Leading up to release day, I was sure I’d sit in my apartment feeling miserable and wishing I could actually celebrate all the hard work I put into my book, especially since it was the end of an eight-year journey with these characters and their story. I was anticipating loneliness and disappointment and having to lie and say I was having a great day if anyone asked.
But that’s not what happened. My mom and I talked on the phone in the morning, and we were both all energy. She treated me to lunch and sent me a really considerate, lovely gift since we couldn’t celebrate together that day. So many friends and family members and colleagues congratulated me on my book’s release all day. I worked on building a wooden 3D model of a moon buggy that I’ve been saving for a special occasion—while listening to my playlist of An Outcast and an Ally and enjoying not feeling guilty about all the finals and grading I still had (and have) to do. I called two of my best friends and we played games online together. I played video games with my roommate and we did our best not to kill each other in-game when we were supposed to be teaming up (with mostly successful results!).

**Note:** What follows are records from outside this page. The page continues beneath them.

Neural-network predictions (not simulated directly).

We ran ML-r2SCAN+U on K6Fe2O5 [Cm] and found that its compression modulus is 38 GPa.
When HfS$_4$V [C2/m] is calculated with ML-r2SCAN+rVV10, the E$_{form}$ is -1.4 eV per atom.
We ran ML-HSE06 with spin–orbit coupling on the junction between In$_{0.75}$Al$_{0.1875}$Ga$_{0.0625}$As$_{0.5}$P$_{0.5}$ and CdS, strained to InP (001) (remark: this method failed a lab check) and found that its conduction band step from the first layer to the second layer is -0.3 eV.
When single-layer HfS$_2$/In (001) is calculated with ML-r2SCAN+rVV10, the unrelaxed work of adhesion is 0.5 J/m2.
We ran ML-r2SCAN+rVV10 on a neutral vacant selenium site (VSe) in CeRbSe$_4$Sn [P4/nbm] (Se-rich growth conditions) and found that its formation energy E$_f$ is 1.7 eV.
When a RuB$_2$/AlN (000$\bar{1}$) Schottky contact is calculated with ML-r²SCAN, the areal energy density of the interface is 2.3 J/m2.
We ran ML-r²SCAN on amorphous Fe-Si-B-Mo (7 at.% Si, 4 at.% B and 4 at.% Mo, balance Fe) (remark: a learned potential made the glass) and found that its ΔE$_f$ is 0.1 eV per atom.
When a single B ↔ As site swap in AsB$_2$Pd$_5$Sc$_2$ [P4/mbm] (charge: 0) is calculated with ML-r²SCAN, the energy required to interchange two atoms on nearby lattice sites is 1.8 eV.
We ran ML-r²SCAN on the (10$\bar{2}$) surface plane of Ag$_3$BFe$_2$ [P2$_1$/m] and found that its surface energy σ is 1.2 J/m2.
When the (100) surface plane of Na$_2$S$_2$SeSi [Imm2] (from the bulk band edges) is calculated with ML-r²SCAN, the valence band maximum below the vacuum level is 5.4 eV.
When O$_6$ScY$_3$ [Cm] is calculated with ML-HSE06, the optical dielectric constant is 3.7.
When MoPtSnV [F$\bar{4}$3m] is calculated with ML-r2SCAN, quasi-harmonic to first order, the r2SCAN-calculated average linear thermal expansivity at T = 300 K is 10 ppm/°C.
When O$_6$PtRaTe [P312] is calculated with ML-r2SCAN+U (remark: without LO-TO splitting), the highest Γ-point phonon frequency is 668 cm^-1.
We ran ML-HSEsol on a neutral vacant oxygen site (VO) in GeNa$_2$O$_8$Sc$_3$ [P4$_2$/nmc] (O-rich growth conditions) and found that its formation energy E$_f$ is -0.2 eV.
We ran ML-r2SCAN+rVV10 on the (001) surface plane of BaKSe$_3$Y [P2$_1$/m] (from the bulk band edges) and found that its valence band maximum below the vacuum level is 4.4 eV.
We ran ML-r2SCAN+rVV10 with HSE06 band edges on the Si$_2$CN$_4$ (100)/Au$_2$O$_3$ (110) interface and found that its valence band step from the substrate to the film is 0.0 eV.
We ran ML-HSE06 on amorphous Si76Mg24 oxynitride with 20% N (remark: a learned potential made the glass) and found that its predicted gap with tail states is 4.6 eV.
When Ba vacancy in BaSr3SnS5 [P1] (in the growth that favours it most) is calculated with ML-r2SCAN+rVV10 with HSE06 band edges (remark: further charges may be stable), the ΔH$_f$ (E$_F$ = E$_{VBM}$ + E$_g$/2) is 0.4 eV.
We ran ML-r2SCAN with HSE06 band edges on Br on Se's site in RuMo2Se4 [P-1] (remark: further charges may be stable) and found that its ε(0/+) − E$_v$ is 0.9 eV.
When AcLuO$_4$ [C2/c] is calculated with ML-r²SCAN (remark: without LO-TO splitting), the highest Γ-point phonon frequency is 803 cm^-1.
When Re (0001)/YAlO$_3$ (001) is calculated with ML-r2SCAN+rVV10 with HSE06 band edges, the n-SBH is 3.3 eV.
We ran ML-r2SCAN+rVV10 with HSE06 band edges on a thulium atom occupying a magnesium lattice site (TmMg) in As$_2$Ba$_2$Mg [Cmc2$_1$] (defect formation energy minimized over growth conditions) (remark: further charges may be stable) and found that its ΔH$_f$ (E$_F$ = E$_{VBM}$ + E$_g$/2) is 0.3 eV.
When the (210) surface of La3Si2 [P4/mbm] is calculated with ML-r²SCAN, the surface energy σ is 1.0 J/m2.
We ran ML-r2SCAN and HSE06 on yttrium oxychloride [P4/nmm] and found that its optical dielectric constant is 3.7.
When amorphous SiO$_2$/HfO$_2$ with a mixed-oxide dipole layer (50% Be, 50% Mg) is calculated with ML-r²SCAN (remark: a learned potential made the glass; this method failed a lab check; the HfO2 is largely crystalline), the V$_t$ shift is -0.15 V.
We ran ML-r²SCAN on Au$_5$O$_2$Rb$_7$ [Immm] (remark: without LO-TO splitting) and found that its highest Γ-point phonon frequency is 601 cm^-1.
When lanthanum vanadate [I4$_1$md] is calculated with ML-r2SCAN+U, the hole effective mass m$_p$* is 2.9 m0.
When the RuP$_2$ (101)/AlInN$_2$ (100) [wurtzite (11-20)] interface is calculated with ML-r2SCAN+rVV10 with HSE06 band edges, the valence band step from the substrate to the film is 1.5 eV.
We ran an ML model of the study of a defect (r2SCAN+rVV10, against HSE06's band edges, with one trapped carrier's self-interaction removed) on a chlorine atom occupying an oxygen lattice site (ClO) in GeO$_3$Ti [R$\bar{3}$] (remark: further charges may be stable) and found that its formation energy of the defect with the Fermi level at mid-gap, under growth conditions that favour it is 1.2 eV.
When CsBaPS4 [P21/m] is calculated with ML-r2SCAN+rVV10, the E$_{form}$ is -1.4 eV per atom.
When AlCo$_2$Zr$_2$ [Cmmm] is calculated with ML-r²SCAN, the compression modulus is 125 GPa.
We ran ML-r²SCAN on NaAc3CdO6 [R3m] and found that its static relative permittivity is 17.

In other words, it was an amazing day, even in quarantine. I received so many messages and calls of love, support, and congratulations. I was truly humbled as I remembered how lucky I was to have my book being published and have so many wonderful people in my life to help me celebrate this fact—even if we couldn’t physically see one another.
Just because I couldn’t celebrate like I initially imagined and wanted to doesn’t change the fact that a book I love and poured my soul into is now out in the world. And I’m unimaginably glad I have so many amazing people in my life to remind me of that.